Start of TEXT EXCERPT
In January one of the storage controllers of the DDN system malfunctioned. While the system operated normally, we had to schedule replacing it fairly quickly: If the backup controller had failed before the replacement, it would have caused unplanned break and probably some serious risk to the data. To ensure safety of the replacement, we decided to do this during a maintenance break. The break was scheduled for Tuesday February 9th.
DDN storage controllers can be replaced live. They operate as a pair called a 'couplet' in DDN lingo. Each half of the couplet acts as the primary controller for half of the attached disk storage and backup controller for the other half.
Failover is completely seamless. They're really amazing beasts.
The controller replacement likely had nothing at all to do with this. This would have happened regardless of whether or not anything was replaced, by virtue of the shutdown for maintenance itself.
The DDN controller replacement went quite smoothly and around 10 a.m. we were ready to bring the system back online. However, when restarting the Lustre filesystem, the metadata server reported anomalies in its filesystem and requested to do a filesystem check (fsck). Typically these are fairly routine operations, especially when the filesystem has been up for a long time. Any problems that the check finds are typically fixed automatically with no impact.
In this case, however, the tool could not fix all the problems it identified. A faulty inode persisted. Trying to bring the Lustre up resulted in a system crash (kernel panic) with this inode a very likely cause.
This is also where my heart dropped. They lost the metadata. In a lustre file system, that is what describes the layout of the actual files on the object storage targets.
It seems that the corruption wasn't necessarily to the underlying ldiskfs file system on the mdt, because they were able to perform a file-level backup.
The impressive thing is how they were able to MacGuyver together a 3TB ramdisk to accelerate the data transfer.
End of TEXT EXCERPT
APPLY WHAT YOU READ >>
[A] Based on the text about the DDN controller replacement, decide whether each statement agrees with it, answering yes or no and quoting the deciding words: (i) DDN storage controllers must be shut down before they can be replaced. (ii) The maintenance break was set for a Tuesday in February. (iii) The filesystem check tool repaired every problem it found.
[B] What is a pair of storage controllers called in DDN lingo, according to the text about the DDN controller replacement?
Start of DATASET RECORDS
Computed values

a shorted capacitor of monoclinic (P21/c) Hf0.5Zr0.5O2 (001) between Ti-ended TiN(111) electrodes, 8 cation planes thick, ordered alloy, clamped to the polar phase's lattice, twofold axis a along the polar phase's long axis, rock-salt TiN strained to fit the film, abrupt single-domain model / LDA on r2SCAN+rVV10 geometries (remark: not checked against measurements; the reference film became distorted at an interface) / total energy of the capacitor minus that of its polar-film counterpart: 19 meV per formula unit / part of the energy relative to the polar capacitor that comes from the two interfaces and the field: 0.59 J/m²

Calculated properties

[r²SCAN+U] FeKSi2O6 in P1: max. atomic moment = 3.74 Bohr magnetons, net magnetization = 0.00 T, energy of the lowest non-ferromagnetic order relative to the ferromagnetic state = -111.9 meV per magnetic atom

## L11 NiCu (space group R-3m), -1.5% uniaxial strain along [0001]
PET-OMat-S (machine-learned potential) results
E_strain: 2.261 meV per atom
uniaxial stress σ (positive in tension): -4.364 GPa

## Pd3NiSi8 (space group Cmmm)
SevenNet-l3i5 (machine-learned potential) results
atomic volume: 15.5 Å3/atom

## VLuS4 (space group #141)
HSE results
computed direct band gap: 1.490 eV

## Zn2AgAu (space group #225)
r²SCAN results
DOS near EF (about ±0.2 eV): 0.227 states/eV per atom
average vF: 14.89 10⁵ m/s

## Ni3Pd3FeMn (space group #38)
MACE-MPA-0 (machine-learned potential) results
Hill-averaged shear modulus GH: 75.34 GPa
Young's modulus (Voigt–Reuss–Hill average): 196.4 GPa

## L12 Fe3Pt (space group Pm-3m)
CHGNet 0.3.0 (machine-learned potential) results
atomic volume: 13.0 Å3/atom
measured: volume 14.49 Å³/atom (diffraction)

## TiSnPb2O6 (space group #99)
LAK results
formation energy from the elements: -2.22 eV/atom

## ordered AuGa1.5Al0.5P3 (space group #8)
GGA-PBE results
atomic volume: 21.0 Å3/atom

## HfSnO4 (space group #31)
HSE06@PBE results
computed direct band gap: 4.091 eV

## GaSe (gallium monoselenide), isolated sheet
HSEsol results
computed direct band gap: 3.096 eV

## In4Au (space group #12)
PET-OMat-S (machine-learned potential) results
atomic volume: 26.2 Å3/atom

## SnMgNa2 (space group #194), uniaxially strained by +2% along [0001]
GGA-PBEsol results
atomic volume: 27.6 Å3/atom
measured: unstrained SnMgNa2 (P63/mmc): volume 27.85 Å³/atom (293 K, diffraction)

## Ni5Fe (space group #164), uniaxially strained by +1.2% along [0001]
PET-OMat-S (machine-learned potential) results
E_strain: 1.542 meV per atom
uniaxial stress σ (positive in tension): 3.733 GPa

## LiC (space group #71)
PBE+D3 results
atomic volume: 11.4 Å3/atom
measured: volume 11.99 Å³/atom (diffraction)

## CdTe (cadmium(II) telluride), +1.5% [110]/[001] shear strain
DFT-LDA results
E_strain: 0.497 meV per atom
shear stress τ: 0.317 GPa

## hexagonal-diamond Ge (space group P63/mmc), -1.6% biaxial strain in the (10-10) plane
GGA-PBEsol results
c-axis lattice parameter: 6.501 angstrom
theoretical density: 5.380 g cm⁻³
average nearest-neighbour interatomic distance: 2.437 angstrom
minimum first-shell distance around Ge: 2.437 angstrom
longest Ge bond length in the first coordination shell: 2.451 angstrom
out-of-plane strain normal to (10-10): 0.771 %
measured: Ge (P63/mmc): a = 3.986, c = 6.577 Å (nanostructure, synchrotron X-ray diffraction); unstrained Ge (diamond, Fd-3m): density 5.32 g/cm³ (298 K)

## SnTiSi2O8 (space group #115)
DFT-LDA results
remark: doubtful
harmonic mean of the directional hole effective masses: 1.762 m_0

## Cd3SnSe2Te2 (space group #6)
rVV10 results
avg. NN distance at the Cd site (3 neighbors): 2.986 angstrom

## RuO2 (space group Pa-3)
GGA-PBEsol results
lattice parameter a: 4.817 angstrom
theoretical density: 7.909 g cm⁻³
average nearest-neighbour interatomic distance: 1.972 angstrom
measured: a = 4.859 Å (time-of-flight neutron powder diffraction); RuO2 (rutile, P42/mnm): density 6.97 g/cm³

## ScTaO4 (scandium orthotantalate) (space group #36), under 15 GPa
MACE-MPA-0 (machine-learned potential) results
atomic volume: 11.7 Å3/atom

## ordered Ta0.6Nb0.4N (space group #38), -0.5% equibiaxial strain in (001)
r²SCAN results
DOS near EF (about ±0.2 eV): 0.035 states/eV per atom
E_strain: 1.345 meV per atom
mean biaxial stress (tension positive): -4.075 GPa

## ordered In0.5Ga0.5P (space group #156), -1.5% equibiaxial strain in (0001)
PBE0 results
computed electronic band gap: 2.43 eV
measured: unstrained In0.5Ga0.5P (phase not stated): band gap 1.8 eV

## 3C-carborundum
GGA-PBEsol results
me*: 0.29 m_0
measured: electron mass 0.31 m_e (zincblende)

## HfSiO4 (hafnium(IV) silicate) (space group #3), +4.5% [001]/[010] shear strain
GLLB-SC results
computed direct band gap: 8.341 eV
End of DATASET RECORDS
Start of DATASET RECORDS
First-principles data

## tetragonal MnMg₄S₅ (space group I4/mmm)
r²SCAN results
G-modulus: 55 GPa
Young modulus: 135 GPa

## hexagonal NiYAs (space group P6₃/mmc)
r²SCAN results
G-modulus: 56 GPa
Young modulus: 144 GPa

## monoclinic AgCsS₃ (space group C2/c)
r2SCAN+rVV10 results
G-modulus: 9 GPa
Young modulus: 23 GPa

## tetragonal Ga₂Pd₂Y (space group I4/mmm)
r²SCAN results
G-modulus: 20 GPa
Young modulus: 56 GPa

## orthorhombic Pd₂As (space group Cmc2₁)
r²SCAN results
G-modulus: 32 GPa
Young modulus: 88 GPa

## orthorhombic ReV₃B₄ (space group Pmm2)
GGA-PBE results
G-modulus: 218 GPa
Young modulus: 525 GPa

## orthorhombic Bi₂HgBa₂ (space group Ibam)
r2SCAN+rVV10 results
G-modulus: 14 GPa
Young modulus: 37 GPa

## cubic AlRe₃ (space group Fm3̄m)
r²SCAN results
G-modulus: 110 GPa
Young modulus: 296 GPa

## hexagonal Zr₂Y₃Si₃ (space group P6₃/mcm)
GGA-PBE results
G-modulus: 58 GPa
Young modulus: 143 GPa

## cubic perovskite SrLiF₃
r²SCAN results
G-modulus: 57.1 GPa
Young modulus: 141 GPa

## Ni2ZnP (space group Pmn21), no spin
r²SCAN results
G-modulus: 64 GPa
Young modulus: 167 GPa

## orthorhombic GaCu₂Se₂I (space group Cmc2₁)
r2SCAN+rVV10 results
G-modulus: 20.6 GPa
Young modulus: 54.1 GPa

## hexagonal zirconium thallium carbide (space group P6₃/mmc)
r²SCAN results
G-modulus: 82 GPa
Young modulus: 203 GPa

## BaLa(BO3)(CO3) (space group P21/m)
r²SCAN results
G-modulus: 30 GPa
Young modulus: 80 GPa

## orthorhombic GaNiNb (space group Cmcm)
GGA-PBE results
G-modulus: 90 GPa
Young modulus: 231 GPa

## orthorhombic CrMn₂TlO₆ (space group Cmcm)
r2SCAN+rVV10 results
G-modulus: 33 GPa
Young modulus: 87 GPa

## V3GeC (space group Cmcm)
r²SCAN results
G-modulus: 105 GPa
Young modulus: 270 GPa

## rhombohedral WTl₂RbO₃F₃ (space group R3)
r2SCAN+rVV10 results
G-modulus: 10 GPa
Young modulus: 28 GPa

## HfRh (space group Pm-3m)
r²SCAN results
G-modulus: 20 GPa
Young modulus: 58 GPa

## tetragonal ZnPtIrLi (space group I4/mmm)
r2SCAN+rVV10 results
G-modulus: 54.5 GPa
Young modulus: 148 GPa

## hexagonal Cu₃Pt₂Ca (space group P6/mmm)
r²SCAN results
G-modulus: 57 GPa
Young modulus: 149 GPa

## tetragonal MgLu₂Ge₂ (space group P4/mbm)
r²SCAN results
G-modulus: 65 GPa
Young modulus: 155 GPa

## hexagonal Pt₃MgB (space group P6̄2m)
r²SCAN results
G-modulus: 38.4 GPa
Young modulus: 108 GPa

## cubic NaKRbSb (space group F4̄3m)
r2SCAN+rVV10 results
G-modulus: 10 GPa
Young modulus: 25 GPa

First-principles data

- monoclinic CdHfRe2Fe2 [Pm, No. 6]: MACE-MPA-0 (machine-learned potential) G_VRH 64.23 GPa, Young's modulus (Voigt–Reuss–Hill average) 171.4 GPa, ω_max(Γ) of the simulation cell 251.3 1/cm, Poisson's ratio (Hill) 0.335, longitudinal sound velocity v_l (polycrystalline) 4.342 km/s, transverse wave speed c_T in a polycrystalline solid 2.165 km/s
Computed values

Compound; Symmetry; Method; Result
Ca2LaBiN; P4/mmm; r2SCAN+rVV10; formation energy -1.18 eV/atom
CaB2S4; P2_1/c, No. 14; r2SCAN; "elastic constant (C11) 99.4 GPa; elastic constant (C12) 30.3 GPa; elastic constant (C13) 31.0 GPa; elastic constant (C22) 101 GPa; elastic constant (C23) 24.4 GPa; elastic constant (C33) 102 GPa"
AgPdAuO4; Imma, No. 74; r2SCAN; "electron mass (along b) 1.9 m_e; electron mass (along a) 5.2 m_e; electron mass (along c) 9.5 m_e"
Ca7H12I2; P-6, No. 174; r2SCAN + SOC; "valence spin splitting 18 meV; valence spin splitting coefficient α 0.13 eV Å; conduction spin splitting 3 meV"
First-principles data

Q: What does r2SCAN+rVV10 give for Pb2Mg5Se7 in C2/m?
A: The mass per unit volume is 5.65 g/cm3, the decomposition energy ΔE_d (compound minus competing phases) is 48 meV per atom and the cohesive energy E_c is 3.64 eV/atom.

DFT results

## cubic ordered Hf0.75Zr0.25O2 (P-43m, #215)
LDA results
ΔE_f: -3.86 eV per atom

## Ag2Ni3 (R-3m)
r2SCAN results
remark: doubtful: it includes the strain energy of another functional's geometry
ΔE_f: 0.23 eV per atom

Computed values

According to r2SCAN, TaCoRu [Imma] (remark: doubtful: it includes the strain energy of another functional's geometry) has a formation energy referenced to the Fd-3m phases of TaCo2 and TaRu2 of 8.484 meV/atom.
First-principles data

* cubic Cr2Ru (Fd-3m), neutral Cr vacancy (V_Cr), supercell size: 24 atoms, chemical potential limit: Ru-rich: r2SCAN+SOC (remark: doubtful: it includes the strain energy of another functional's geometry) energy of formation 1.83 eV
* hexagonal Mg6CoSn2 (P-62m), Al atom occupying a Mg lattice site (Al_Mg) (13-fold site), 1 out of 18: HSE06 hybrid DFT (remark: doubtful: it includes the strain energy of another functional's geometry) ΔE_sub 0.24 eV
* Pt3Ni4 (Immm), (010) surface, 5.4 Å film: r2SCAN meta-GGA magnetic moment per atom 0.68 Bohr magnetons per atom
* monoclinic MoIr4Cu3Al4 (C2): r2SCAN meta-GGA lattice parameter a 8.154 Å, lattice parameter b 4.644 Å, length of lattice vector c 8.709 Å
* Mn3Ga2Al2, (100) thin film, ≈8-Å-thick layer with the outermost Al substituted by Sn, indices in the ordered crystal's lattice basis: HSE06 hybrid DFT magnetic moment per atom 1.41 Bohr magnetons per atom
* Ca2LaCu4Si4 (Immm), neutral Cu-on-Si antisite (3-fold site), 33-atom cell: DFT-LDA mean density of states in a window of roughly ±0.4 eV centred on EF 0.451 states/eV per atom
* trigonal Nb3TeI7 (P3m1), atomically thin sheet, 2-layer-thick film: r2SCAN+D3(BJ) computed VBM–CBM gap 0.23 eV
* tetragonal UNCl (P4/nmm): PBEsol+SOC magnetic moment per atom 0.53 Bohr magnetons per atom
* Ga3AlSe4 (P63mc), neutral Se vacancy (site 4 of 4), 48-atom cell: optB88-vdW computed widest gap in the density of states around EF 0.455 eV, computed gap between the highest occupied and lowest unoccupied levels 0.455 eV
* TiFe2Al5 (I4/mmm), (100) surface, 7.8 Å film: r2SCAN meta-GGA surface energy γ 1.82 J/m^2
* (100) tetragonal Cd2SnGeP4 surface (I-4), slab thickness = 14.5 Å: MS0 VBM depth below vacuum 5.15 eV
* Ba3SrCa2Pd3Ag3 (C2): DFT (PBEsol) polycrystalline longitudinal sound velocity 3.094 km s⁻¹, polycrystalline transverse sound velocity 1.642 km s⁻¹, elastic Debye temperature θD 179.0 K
End of DATASET RECORDS
SOLUTIONS >>
[A] (i) No: "DDN storage controllers can be replaced live." (ii) Yes: "The break was scheduled for Tuesday February 9th." (iii) No: "the tool could not fix all the problems it identified."

[B] A couplet.